When looking for a new music director, the Cleveland Orchestra has a tradition of favoring people who might politely be called “strict disciplinarians”: Artur Rodzinski (1933-1943) supposedly carried a revolver to rehearsals, George Szell (1946-1970) was feared for his terrifying temper, Lorin Maazel (1972-1982) lacerated players with his acerbic sense of humor, and Christoph von Dohnányi (1984-2002) suffered no fools. But together these men built the Cleveland into what is widely regarded as the most virtuosic orchestra in America, an orchestra capable of playing anything and playing it superbly.

Hand chosen by the orchestra and Dohnányi to be his successor, Franz Welser-Möst is a brash young conductor who has been described by players and critics as abrasive, dictatorial, occasionally brilliant, and often boring. As music director of the London Philharmonic for six stormy years, Welser-Möst publicly fired a first-desk violinist, quickly alienated most of the rest of the musicians, and ultimately packed up and left London altogether. Indeed, the stories of Welser-Möst’s behavior have become almost legendary: he once walked out of rehearsals with the Vienna Symphony because he was offended by their remarks on the music he had programmed; he refused to substitute-conduct for an underrehearsed Magic Flute; and finally, fed up with what he called “Austrian condescension,” he turned in his passport and took up citizenship in Liechtenstein.

But for all his prima-donna tendencies, Welser-Möst has also been praised for his inspiration. According to reports in the London press, he has led some of the most exciting — and some of the most enervating — concerts London audiences and critics have ever heard.

Thus it is impossible to guess what his University Musical Society concert with the Cleveland Orchestra will be like (they play on Wednesday, October 9, at Detroit’s Orchestra Hall).
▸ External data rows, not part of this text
First-principles data

| Formula | Symmetry | Method | K_0 [GPa] |
|---|---|---|---|
| ClF7H4Na4 | Cm | PET-MAD-S 1.6+D3(BJ) (machine-learned potential) | 32 |
| MgO4Se | I-4 | DFT-r2SCAN | 12 |
| AsLa4N3 | Pm-3m | MACE-MPA-0 (machine-learned potential) | 96 |
| In3Li2NaNb3Rh3 | Imm2 | SevenNet-l3i5 (machine-learned potential) | 158 |
| PdSb2Ti5 | I4/mcm | DFT-PBEsol | 136 |
| Ti3W2Zn | P4/mmm | PET-OMat-S (machine-learned potential) | 139 |
| Nb3Ru2Ta | Amm2 | DFT-r2SCAN | 232 |
| Al2BiO8Sb | Cmmm | MACE-MPA-0 (machine-learned potential) | 188 |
We ran r2SCAN+rVV10 on Pt2La5O12 (C2/m, monoclinic) and found that its formation energy is -2.76 eV per atom. We ran r2SCAN on ScSbSe (P4/nmm, tetragonal) and found that its density is 5.59 g/cm³, its energy above competing phases is 103 meV/atom, its cohesive energy is 4.27 eV/atom and its states at Fermi level is 0.42 per eV per atom. We ran r2SCAN on ScAgBa2O4(110) (P4/mmm, tetragonal) and found that its surface energy is 0.84 J/m². We ran HSE06 on Fe8NiLi16B7O32 (C2, monoclinic) and found that its density is 3.26 g/cm³ and its energy above competing phases is 49 meV/atom. When Zr3SiC(010) (Cmcm, orthorhombic) (slab: large) is calculated with r2SCAN, the adsorption energy of H by r2SCAN is -1.06 eV. We ran RPA on RPBE's orbitals, for r2SCAN's lowest face on Y2CoAl4Ge2 (I4/mmm) and found that its surface energy by the RPA is 1.17 J/m². We ran harmonic phonons (r2SCAN+U+rVV10, with PBEsol+U's Born charges) on CrMnSeO6 (P21212, orthorhombic) and found that its lowest optical phonon at Γ (negative if imaginary) by r2SCAN+U is -191 cm⁻¹, its highest phonon at Γ without the LO shift by r2SCAN+U is 1030 cm⁻¹, its lowest phonon among the waves that double the cell (negative if imaginary) by r2SCAN+U is -192 cm⁻¹, its most imaginary phonon (negative, or 0 if there is none) by r2SCAN+U is -192 cm⁻¹ and its top of the phonon spectrum by r2SCAN+U is 1042 cm⁻¹. When AlZnSbS (R3m, rhombohedral) is calculated with r2SCAN, the shear modulus is 31 GPa and the Young's modulus is 80 GPa.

DFT results

At the r2SCAN+rVV10 level, Sr2PdAg3Sb4 [P-4m2, No. 115] shows a closest Ag–Sb contact distance of 2.67 Å, a closest Pd–Sb contact distance of 2.75 Å and a closest Sr–Sb contact distance of 3.51 Å.

At the r2SCAN meta-GGA level, BaAg2InGa [Imm2, No. 44] shows an elastic modulus c44 of 21.7 GPa, an elastic modulus c55 of 27.8 GPa and an elastic modulus c66 of 10.5 GPa.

Will his interpretation of Beethoven’s Pastoral Symphony be narcoleptic in the “Scene by the Brook,” will it be electrifying in the “Thunderstorm,” will it be beatific in the final “Hymn of Thanksgiving”? Will his performance of von Suppe’s Poet and Peasant Overture be more poetic than peasanty? Will his performance of H. K. Gruber’s Frankenstein!! be as hilariously awful as his recording of it, or will he somehow make this piece of postmodernist flotsam and jetsam sound like real music?

There is no knowing what Welser-Möst will do. But whatever he does, one can count on the Cleveland Orchestra. Seventy years of discipline should carry them through even Frankenstein!!